R0050/2026-03-31-02/Q001/SRC04/E01¶
BBC Editorial Guidelines define principles for verification without structured assessment tools
URL: https://www.bbc.co.uk/editorialguidelines/
Extract¶
BBC Editorial Guidelines establish the following verification-related standards:
- "All BBC output, as appropriate to its subject and nature, must be well sourced, based on sound evidence, thoroughly tested and presented in clear, precise language."
- The BBC will be "fair and open-minded when examining evidence and weighing material facts."
- "Claims, allegations, material facts and other content that cannot be corroborated should normally be attributed."
- "The BBC must not knowingly and materially mislead its audiences."
- Accuracy is "not simply a matter of getting facts right; when necessary, the BBC will weigh relevant facts and information to get at the truth."

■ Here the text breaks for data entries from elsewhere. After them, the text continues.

Relaxed structures from a DFT study of the aqueous equilibrium [VOF(OH)2] ⇌ [VO2F(OH)]⁻ + H⁺

They can include metastable forms and fragments. Learned potentials proposed many of the starting structures.

A dissolved species (1 F, 2 H, 3 O and 1 V atoms, singlet), relaxed in B3LYP-D4 in a continuum of water:
7
pbc="F F F"
V -0.201 -0.055 -0.243
F -1.292 -1.013 -1.251
O -0.823 0.016 1.397
O -0.096 1.394 -0.836
O 1.384 -0.809 -0.23
H 2.162 -0.383 -0.634
H -1.134 0.85 1.796

A dissolved species (1 F, 4 H, 4 O and 1 V atoms, singlet), relaxed in B3LYP-D4 in a continuum of water:
10
pbc="F F F"
V 0.068 0.126 0.003
F -1.221 -1.103 -0.441
O 1.304 -0.287 0.946
O -1.31 0.568 1.512
O 0.178 1.678 -0.427
O 0.877 -0.507 -1.818
H -1.04 1.264 2.136
H 1.02 -1.466 -1.902
H 1.718 -0.086 -2.065
H -1.594 -0.187 2.056

A dissolved species (1 F, 6 H, 5 O and 1 V atoms, singlet), relaxed in B3LYP-D4 in a continuum of water:
13
pbc="F F F"
V 0.48 -0.005 0.95
F 2.081 -0.699 0.408
O 0.928 1.306 1.778
O -0.215 -1.357 -0.822
O -0.035 -1.079 2.04
O 0.601 1.259 -0.976
O -1.489 0.672 0.612
H -1.069 -1.793 -0.669
H 0.418 -2.082 -0.947
H 0.711 0.73 -1.782
H 1.342 1.886 -0.969
H -1.577 1.176 -0.216
H -2.178 -0.013 0.593

A dissolved species (1 F, 2 H, 3 O and 1 V atoms, singlet), relaxed in B3LYP-D4 in a continuum of water:
7
pbc="F F F"
V 0.043 -0.507 0.08
F -1.629 -1.061 0.176
O 1.025 -1.72 0.272
O 0.378 0.172 -1.508
O 0.376 0.632 1.378
H -0.093 0.996 -1.747
H -0.099 1.487 1.349

A dissolved species with 12 outer waters (1 F, 26 H, 15 O and 1 V atoms, singlet), relaxed in B3LYP-D4 in a continuum of water:
43
pbc="F F F"
V -1.72 -2.033 0.609
F -2.632 -3.475 1.111
O -1.898 -0.765 1.782
O -2.261 -1.492 -0.774
O -0.028 -2.414 0.429
H 0.516 -2.034 -0.368
H -2.283 0.172 1.5
O 0.991 1.135 -0.47
H 0.877 0.982 0.498
H 0.097 1.409 -0.791
O -1.701 4.498 -2.084
H -2.255 4.986 -1.454
H -0.843 4.951 -2.051
O -2.066 0.279 -3.534
H -1.356 -0.407 -3.622
H -2.013 0.801 -4.349
O 3.727 -2.31 -0.469
H 3.333 -2.556 0.401
H 4.395 -1.638 -0.263
O -0.131 -1.661 -3.69
H 0.483 -1.562 -2.921
H 0.429 -1.573 -4.475
O 1.354 -1.337 -1.413
H 2.274 -1.627 -1.187
H 1.273 -0.388 -1.104
O 2.599 -0.698 3.438
H 2.422 -0.918 4.365
H 2.526 -1.554 2.951
O -1.527 1.834 -1.344
H -1.578 2.775 -1.632
H -1.747 1.288 -2.14
O -2.708 1.517 1.08
H -2.148 2.112 1.639
H -2.343 1.623 0.162
O 0.554 0.661 2.236
H -0.189 0.027 2.193
H 1.283 0.197 2.719
O 2.3 -2.917 1.843
H 1.397 -2.837 1.46
H 2.351 -3.811 2.216
O -0.942 2.91 2.674
H -0.531 3.67 2.234
H -0.281 2.18 2.598

A dissolved species with 12 outer waters (1 F, 26 H, 15 O and 1 V atoms, singlet), relaxed in B3LYP-D4 in a continuum of water:
43
pbc="F F F"
V -2.249 -1.754 0.469
F -3.563 -2.894 0.814
O -1.481 -1.253 1.942
O -2.802 -0.46 -0.291
O -1.062 -2.478 -0.549
H -0.729 -1.994 -1.453
H -0.914 -0.379 1.999
O 3.841 0.131 2.824
H 3.348 0.093 1.97
H 4.199 1.03 2.872
O -2.634 -0.056 -3.235
H -2.952 -0.173 -2.321
H -2.344 0.884 -3.268
O 1.471 -2.861 0.752
H 0.61 -2.837 0.287
H 1.224 -2.879 1.707
O -0.289 -1.297 -2.585
H 0.234 -0.533 -2.223
H -1.115 -0.876 -2.942
O -1.374 1.986 -0.296
H -1.991 1.224 -0.274
H -1.84 2.717 0.139
O 2.172 -0.223 0.695
H 1.957 -1.191 0.647
H 1.955 0.152 -0.188
O 1.559 -0.269 4.342
H 2.41 -0.103 3.868
H 0.921 0.299 3.879
O 0.536 -2.679 3.37
H -0.293 -2.332 2.983
H 0.957 -1.875 3.759
O 1.01 0.864 -1.541
H 1.19 1.438 -2.325
H 0.282 1.316 -1.07
O -0.007 0.81 1.955
H -0.413 1.358 1.249
H 0.82 0.447 1.536
O -1.599 2.533 -3.057
H -2.178 3.291 -3.231
H -1.529 2.471 -2.077
O 1.065 2.439 -3.791
H 0.105 2.606 -3.634
H 1.49 3.306 -3.708

A dissolved species with 12 outer waters (1 F, 30 H, 17 O and 1 V atoms, singlet), relaxed in B3LYP-D4 in a continuum of water:
49
pbc="F F F"
V 1.256 0.205 0.073
F 2.687 -0.796 -0.529
O 1.971 1.603 0.463
O 0.072 -1.523 -0.99
O 0.941 -0.535 1.477
O 1.297 0.854 -2.111
O -0.622 1.085 -0.029
H -0.901 -1.398 -0.898
H 0.275 -2.391 -0.547
H 1.139 0.15 -2.777
H 0.689 1.592 -2.322
H -0.688 1.821 -0.704
H -1.394 0.467 -0.183
O -0.987 -1.447 3.257
H -0.289 -1.213 2.607
H -1.099 -0.62 3.785
O 1.379 4.253 -0.269
H 1.724 3.37 -0.016
H 0.907 4.563 0.541
O -0.421 3.017 -1.824
H -1.145 3.551 -2.184
H 0.178 3.63 -1.315
O -1.211 0.982 4.557
H -1.287 1.565 3.763
H -2.041 1.108 5.041
O 0.782 -3.867 0.146
H 1.696 -3.855 -0.241
H 0.344 -4.633 -0.254
O 2.813 -3.462 -3.684
H 2.09 -2.789 -3.717
H 2.409 -4.281 -4.009
O 3.242 -3.439 -0.936
H 3.127 -3.518 -1.913
H 3.137 -2.48 -0.765
O 0.018 4.917 2.044
H -0.514 4.092 2.151
H -0.636 5.623 1.927
O -3.267 -1.794 1.862
H -3.432 -2.747 1.807
H -2.432 -1.702 2.4
O 0.88 -1.495 -3.55
H 0.477 -1.65 -2.656
H 0.148 -1.547 -4.183
O -2.483 -0.737 -0.455
H -3.229 -0.579 -1.052
H -2.851 -1.147 0.379
O -1.366 2.521 2.256
H -1.077 1.981 1.484
H -2.305 2.698 2.093

A dissolved species with 12 outer waters (1 F, 30 H, 17 O and 1 V atoms, singlet), relaxed in B3LYP-D4 in a continuum of water:
49
pbc="F F F"
V 1.296 -0.084 0.691
F 2.968 -0.791 0.52
O 1.618 1.4 1.263
O 0.743 -1.813 -0.733
O 0.736 -0.928 1.969
O 1.81 0.706 -1.431
O -0.541 0.402 0
H 0.01 -2.373 -0.361
H 1.486 -2.413 -0.999
H 1.133 0.459 -2.101
H 1.808 1.693 -1.387
H -0.736 1.34 -0.297
H -1.348 0.007 0.428
O 3.932 -0.788 -2.445
H 3.235 -0.193 -2.081
H 3.931 -0.622 -3.4
O 0.275 -3.589 2.561
H -0.143 -3.627 3.435
H 0.505 -2.64 2.432
O 2.894 -3.203 -1.641
H 3.322 -2.391 -2.014
H 2.684 -3.755 -2.409
O 1.572 3.377 -0.818
H 1.729 3.001 0.069
H 0.594 3.311 -0.913
O -0.508 2.5 2.848
H 0.248 2.216 2.294
H -0.861 1.656 3.205
O -2.443 3.652 1.285
H -3.279 3.201 1.477
H -1.776 3.225 1.882
O -1.338 -0.103 3.53
H -1.395 -0.498 4.414
H -0.518 -0.467 3.119
O -2.594 -0.783 1.212
H -3.496 -0.46 1.066
H -2.366 -0.571 2.149
O -2.116 1.449 -3.094
H -1.483 0.695 -3.047
H -2.993 1.048 -2.991
O -1.351 -3.174 0.344
H -0.894 -3.465 1.165
H -1.888 -2.405 0.63
O -1.117 2.789 -0.924
H -1.625 2.453 -1.701
H -1.745 3.15 -0.251
O -0.145 -0.504 -2.964
H 0.116 -0.971 -3.772
H 0.053 -1.121 -2.216

A dissolved species (1 F, 1 H, 3 O and 1 V atoms, charge -1, singlet), relaxed in B3LYP-D4 in a continuum of water:
6
pbc="F F F"
V 0.351 -0.183 0.154
F -0.286 -1.37 1.359
O 0.896 1.13 0.936
O -0.985 0.258 -0.991
O 1.551 -0.864 -0.704
H -1.526 1.03 -0.755

A dissolved species with 12 outer waters (1 F, 25 H, 15 O and 1 V atoms, charge -1, singlet), relaxed in B3LYP-D4 in a continuum of water:
42
pbc="F F F"
V 2.164 -0.298 1.173
F 2.196 -1.126 2.767
O 2.461 1.291 1.366
O 0.539 -0.503 0.44
O 3.278 -0.958 0.183
H -0.101 0.277 0.41
O 0.866 -0.467 -3.921
H 0.272 -0.107 -4.597
H 1.308 0.327 -3.515
O 1.057 2.863 -0.561
H 1.65 2.452 0.1
H 0.186 2.457 -0.353
O 4.492 0.599 -1.724
H 4.119 -0.001 -1.035
H 4.959 0.014 -2.338
O -2.642 -1.057 3.295
H -2.114 -1.61 2.659
H -3.569 -1.234 3.076
O -0.497 -1.613 -1.854
H -0.013 -1.275 -1.065
H -0.015 -1.245 -2.638
O 2.151 1.641 -2.809
H 2.999 1.287 -2.451
H 1.714 2.073 -2.037
O -1.981 -3.643 -0.751
H -1.482 -2.985 -1.289
H -2.914 -3.471 -0.948
O -2.722 -0.03 -1.523
H -1.971 -0.654 -1.689
H -3.4 -0.566 -1.085
O -1.205 1.458 0.211
H -1.604 1.545 1.112
H -1.865 1 -0.365
O -1.053 -2.49 1.63
H -0.455 -1.818 1.235
H -1.462 -2.933 0.852
O -1.987 1.526 2.807
H -2.262 0.594 3.022
H -2.7 2.097 3.129
O 0.64 2.444 3.317
H -0.254 2.085 3.132
H 1.219 2.053 2.634

A dissolved species with 12 outer waters (1 F, 25 H, 15 O and 1 V atoms, charge -1, singlet), relaxed in B3LYP-D4 in a continuum of water:
42
pbc="F F F"
V 0.259 -1.101 -1.567
F -0.967 -2.409 -1.513
O 0.447 -0.475 -0.057
O -0.289 0.171 -2.667
O 1.679 -1.704 -2.093
H -0.787 0.943 -2.253
O -3.366 1.249 0.282
H -3.769 1.956 0.808
H -2.787 0.754 0.912
O 2.168 -0.719 2.027
H 2.767 0.044 2.001
H 1.56 -0.587 1.259
O 5.56 -0.76 -0.832
H 4.857 -1.342 -0.447
H 5.698 -0.065 -0.172
O -2.846 -2.727 1.593
H -3.382 -2.86 2.389
H -2.403 -1.85 1.722
O -4.335 -2.423 -0.72
H -5.214 -2.114 -0.457
H -3.844 -2.531 0.13
O -1.627 -0.291 1.734
H -1.116 -0.107 2.558
H -0.929 -0.365 1.044
O -1.48 2.223 -1.453
H -2.209 1.887 -0.871
H -0.744 2.416 -0.824
O 0.142 0.021 3.836
H 0.308 0.935 4.113
H 0.921 -0.222 3.283
O 3.495 -2.355 0.027
H 2.859 -2.185 -0.701
H 3.1 -1.902 0.8
O 0.656 2.304 0.312
H 0.66 1.325 0.247
H 0.371 2.488 1.22
O 3.811 0.036 -2.906
H 3.048 -0.529 -2.673
H 4.473 -0.173 -2.211
O -2.271 4.351 -3.024
H -1.989 3.615 -2.43
H -2.489 5.08 -2.425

Key finding: The BBC guidelines are principle-based, not tool-based. They require evidence to be "sound" and "well sourced" but do not define what counts as sound evidence through a structured scale. They require "weighing" evidence but provide no structured framework for how to weigh it. There is no evidence hierarchy, no calibrated uncertainty language, no structured bias checklist, and no formal source tiering system.
Relevance to Hypotheses¶
| Hypothesis | Relationship | Strength |
|---|---|---|
| H1 | Contradicts | No structural features present |
| H2 | Supports | Principles exist but without structural formalization |
| H3 | Supports | Guidelines are principle-based, not structurally formalized |
Context¶
The BBC Editorial Guidelines are among the most comprehensive editorial standards in broadcast journalism. Their principle-based approach is representative of how most major news organizations handle verification — through editorial judgment and institutional norms rather than formal scoring systems.